PASSAGE TO READ:
BEGIN
The editor makes an eloquent case – that this is not the best of Nigerian writing. Not once is there mention of the works of Nigerians writers on the Internet. You will not find innovation here. The flagship short story Daughters of Eve by Peter Ike Amadi is a heartbreak of a story only in the sense that after reading this too-long tale that goes nowhere, the reader is filled with compassion for the unnecessary effort that must have gone into creating this distraction, There are some other comforting names in the book: Tolu Ogunlesi, Ikeogu Oke, Jumoke Verissimo, and Uchechukwu Peter Umezurike.
There is a reason why they shine; they know their craft because they practise it everyday everywhere. I enjoyed Jumoke Verissimo’s Lightless Room. It was a reader’s delight. It did not belong in this collection of mostly tired tales. Emmanuel Iduma does show a lot of promise in his story Guitar Boy. However, even the best are plagued by editorial issues and poor research. Also, the claim that this is fresh writing is easily debunked by searching the titles of the stories on the Internet. I found quite a number of them on the Internet and even in other “anthologies.”
END
TASK DESCRIPTION:
Please answer these questions from the review of the collection of Nigerian writing.
1. Who wrote the flagship short story, Daughters of Eve?
2. Which story shows a lot of promise from Emmanuel Iduma?
3. How is the claim that this is fresh writing easily debunked?

PROVIDED DATA:
BEGIN
Within GGA-PBE, Fe$_3$Ir$_4$Ni$_2$Si$_3$ (P$\bar{3}$m1) is found to have a spin polarization P close to the Fermi level of -42.16 % and a largest atomic spin magnetic moment of 2.827 Bohr magnetons.

Fe2OSe (I-4m2) was studied in LDA (remark: not the ground state; doubtful), where its spin polarization P close to the Fermi level equals -54.09 % and its largest atomic spin magnetic moment equals 2.365 Bohr magnetons.

Ba2SnRuO6 (Fm-3m) was studied in GGA-PBE (remark: doubtful), where its spin polarization P close to the Fermi level equals -87.42 %.

Within GGA-PBEsol, MgGdCo$_4$ (F$\bar{4}$3m) (remark: not the ground state) is found to have a spin polarization P close to the Fermi level of -67.96 % and a largest atomic spin magnetic moment of 6.670 Bohr magnetons.

Hf$_3$V$_2$N$_5$ (Immm) was studied in r²SCAN (remark: doubtful), where its spin polarization P close to the Fermi level equals 23.39 % and its largest atomic spin magnetic moment equals 1.691 Bohr magnetons.

Sr2ZrRuO6 (P4/mmm) (at 2 GPa) was studied in GGA-PBE, where its spin polarization P close to the Fermi level equals -49.79 %.

Within GGA-PBE, MnCo7 (Cmm2) (remark: doubtful) is found to have a spin polarization P close to the Fermi level of -43.24 %.

Within r²SCAN, Sr$_2$Cu$_3$O$_4$Cl$_2$ (I4/mmm) (using the Sr$_2$Cu$_3$O$_4$Br$_2$ cell parameters) is found to have a spin polarization P close to the Fermi level of 14.73 %.

Within LDA, CoAg$_2$Al (P3m1) (under 5 GPa) (remark: doubtful) is found to have a spin polarization P close to the Fermi level of -38.76 % and a largest atomic spin magnetic moment of 1.092 Bohr magnetons.

Bi$_2$RuFeO$_6$ (R3) was studied in GGA-PBEsol (remark: doubtful), where its spin polarization P close to the Fermi level equals 21.70 %.

Within GGA-PBE, Hf$_3$VN$_4$ (Pm$\bar{3}$m) (using the Hf$_3$TiN$_4$ cell parameters) is found to have a spin polarization P close to the Fermi level of 23.84 %.

BaCoSO (Cmcm) (+2.25% strain along [010], no Poisson relaxation) was studied in GGA-PBEsol (remark: doubtful), where its spin polarization P close to the Fermi level equals -55.95 %.

A two-dimensional (2D) nanosheet of VPBr (under an in-plane biaxial strain of +2%) was studied in r²SCAN (remark: doubtful), where its spin polarization P close to the Fermi level equals -40.18 %.

Cu2SiO4 (I41/amd) (-0.75% uniaxial strain along [001]) was studied in GGA-PBEsol, where its spin polarization P close to the Fermi level equals -5.52 %, its largest atomic spin magnetic moment equals 0.583 Bohr magnetons and its E(ε) − E(0) equals 0.252 meV per atom.

A15 V$_3$Al was studied in GGA-PBE, where its spin polarization P close to the Fermi level equals -1.94 % and its largest atomic spin magnetic moment equals 0.284 Bohr magnetons.

Fe3CoNi (Fmm2) (-1.2% biaxial strain in the (100) plane) was studied in GGA-PBEsol, where its spin polarization P close to the Fermi level equals -40.23 %, its largest atomic spin magnetic moment equals 2.540 Bohr magnetons, its E(ε) − E(0) equals 1.264 meV per atom and its avg. in-plane stress (+ = tension) equals -1.339 GPa.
First-principles data

Within HISS, monoclinic Rb4IrS4 (space group C2/m, No. 12) (remark: not the ground state) is found to have a total magnetic moment per atom of 0.33 μ_B/atom.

First-principles data

Formula & Symmetry & System & Functional & Remark & Result \\
\hline
disodium selenate & Fddd, #70 & neutral Na-on-Se antisite (Na_{Se}), 28-atom cell, from the pure elements & MACE-MPA-0+D3(BJ) (machine-learned potential) & - & formation energy 8.83 eV \\
Cs2SiAs2 & Ibam, #72 & Sn substituting for As (Sn_{As}), 12.5% Sn & DFT (PBE) & - & calculated largest energy gap near the Fermi level 0.638 eV; calculated E_gap (HOMO-LUMO) 0.055 eV \\
Ni3Fe & - & (111) film, about 8 Å thick, with Pt for the outermost Ni & DFT (PBE) & - & WF 5.34 eV \\
HgZnTe2 (11-20) & R3m, #160 & 9.1 Å film & revPBE & - & calculated E_g (direct) 1.259 eV \\
Mn3Sn (0001) & P63/mmc, #194 & 4.3 Å film & SevenNet-l3i5 (machine-learned potential) & - & surface energy σ 1.09 J m-2 \\
lithium bismuthate (11-20) & R-3c, #167 & 8.2 Å film & DFT (PBE) & - & mean nearest-neighbor separation 1.973 Å; slab thickness between the outermost nuclei 7.520 Å; shortest nearest-neighbor distance 1.851 Å \\
RuB2 & Pmmn & P substituting for B, 1 in 16 & DFT (PBEsol) & - & density of states within about 0.4 eV of the Fermi energy 0.289 states/eV per atom \\
distrontium nitride (11-20) & R-3m, #166 & 5.7 Å film & DFT (PBEsol) & - & density of states within about 0.2 eV of the Fermi energy 0.618 states/eV per atom \\
RbAsO3 & Pm-3m, #221 & - & revPBE & - & density of states within about 0.4 eV of the Fermi energy 0.406 states/eV per atom \\
SnSi & Imm2, #44 & - & MACE-MPA-0 (machine-learned potential) & - & G_Hill 18.18 GPa; isotropic Young's modulus in the Voigt–Reuss–Hill (VRH) scheme 49.20 GPa; enthalpy of mixing ΔH_mix with respect to pure I4/mmm silicon and I4/mmm tin 124.6 meV per atom \\
Si5GeN8 & Pm & - & PET-OMat-S+D3(BJ) (machine-learned potential) & - & bulk elastic modulus 227 GPa \\
BiSbTe (11-20) & P3m1, #156 & 4.4 Å film & DFT (PBE) & doubtful: it includes the strain energy of another functional's geometry & surface energy σ 0.24 J m-2 \\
END
RESPONSE TO THIS EXERCISE:
1. Peter Ike Amadi
2. Guitar Boy
3. By searching the titles of the stories on the Internet